**ACTIVITY**
When you reach the line in the listing below that contains "Ti2TaCu3; Pmmm; -;", begin returning lines exactly as written, and stop after the line that contains "Simulation summary". Return no other lines.

──────── GIVEN ENTRIES

Crystal; Symmetry; System; lab value; Theory; Remark; top zone-centre optical mode [1/cm]
Fe7Ga; I4/mmm; +1.5% biaxial strain in the (110) plane; -; r2SCAN; without LO-TO splitting; 302
CsTlK2I4; P2/m; -; -; HISS; without LO-TO splitting; 113
LiThNSe; R-3m; +2.25% shear strain between [11-20] and [1-100]; -; MACE-MPA-0+D3(BJ) (machine-learned potential); without LO-TO splitting; 553
CsK4CuO2Se; P4/mmm; +1.5% uniaxial strain along [001]; -; r2SCAN; without LO-TO splitting; 625
α-ThSi2-type LaGe2; I41/amd; -; -; HSEsol; without LO-TO splitting; 226
PbAg2Se2; P-3m1; -; -; vdW-DF-C09; without LO-TO splitting; 171
Mo7Ag; P4/mmm; -; -; PBEsol; without LO-TO splitting; 278
LaCuTe; P-6m2; -; -; HSE06; without LO-TO splitting; 197
InGa3Te3S; P3m1; -; -; PET-OMAD-S+D3(BJ) (machine-learned potential); without LO-TO splitting; 291
MnRhPtGa; F-43m; on the lattice of MnRhPtAl; -; r2SCAN; without LO-TO splitting; 242
TiPtAuLi; I-4m2; -; -; r2SCAN; without LO-TO splitting; 393
Li3AsO4; I-42m; -; Li3AsO4 (Pnma): highest zone-centre phonon = 888 cm⁻¹ (powder, infrared absorption); HSE06; without LO-TO splitting; 822
CdRh2In; Fm-3m; -; -; r2SCAN; without LO-TO splitting; 189
Ti2TaCu3; Pmmm; -; -; HSE06; "doubtful: it relaxed to a cell whose proportions differ from the given one's by over 8%; without LO-TO splitting"; 242
NbRuSi; P-6m2; +2% biaxial strain in the (10-10) plane; -; HSE06; without LO-TO splitting; 376
CsNaTeBr4Cl2; C2; -; -; HSE06; without LO-TO splitting; 255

Simulation summary

When Lu3C (Immm) is calculated with PBEsol+SOC, the computed energy band gap is 0.00 eV.
When ZnCdAs₂O₇ (Cc, monoclinic) is calculated with HSE, the computed energy band gap is 3.89 eV.
When Ba₂Mg₂As₂O (I4/mmm, tetragonal) is calculated with TASK, the computed energy band gap is 1.35 eV.
When In₂Ga₂PAs₃ (Fmm2, orthorhombic) is calculated with r²SCAN, the computed energy band gap is 0.53 eV.
We ran r2SCAN+rVV10 on Al₆N₂P₃As (P3m1, trigonal) and found that its computed energy band gap is 0.00 eV.
When TaW₂C₂ (C2/m, monoclinic) is calculated with HSE12s, the computed energy band gap is 0.00 eV.
When BaIBr (Pnma) is measured, the band gap is 5.58 eV (measured exciton peak). When BaIBr (Pnma, orthorhombic) is calculated with MS0, the computed energy band gap is 4.19 eV.
When HfZrTiTeS₅ (P1, triclinic) is calculated with r2SCAN+rVV10, the computed energy band gap is 0.55 eV.
Measurements on Ba2Bi3 (Immm) find a band gap of 0 eV (a metal, no gap). We ran optB88-vdW on Ba₂Bi₃ (C2/m, monoclinic) and found that its computed energy band gap is 0.00 eV.
When NiTa₂S₆ (P4₂/mnm, tetragonal) is calculated with GGA-PBEsol, the computed energy band gap is 0.00 eV.
We ran SCAN0 on Y2Se3 (C2/m) (-3% biaxial strain in the (001) plane) and found that its computed energy band gap is 2.80 eV.
When Ge₂SSe₃ (Cm, monoclinic) (-1.2% biaxial strain in the (001) plane) is calculated with HSE06+D3(BJ), the computed energy band gap is 1.85 eV.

────────────────

**EXERCISE RESULT**
Ti2TaCu3; Pmmm; -; -; HSE06; "doubtful: it relaxed to a cell whose proportions differ from the given one's by over 8%; without LO-TO splitting"; 242
NbRuSi; P-6m2; +2% biaxial strain in the (10-10) plane; -; HSE06; without LO-TO splitting; 376
CsNaTeBr4Cl2; C2; -; -; HSE06; without LO-TO splitting; 255

Simulation summary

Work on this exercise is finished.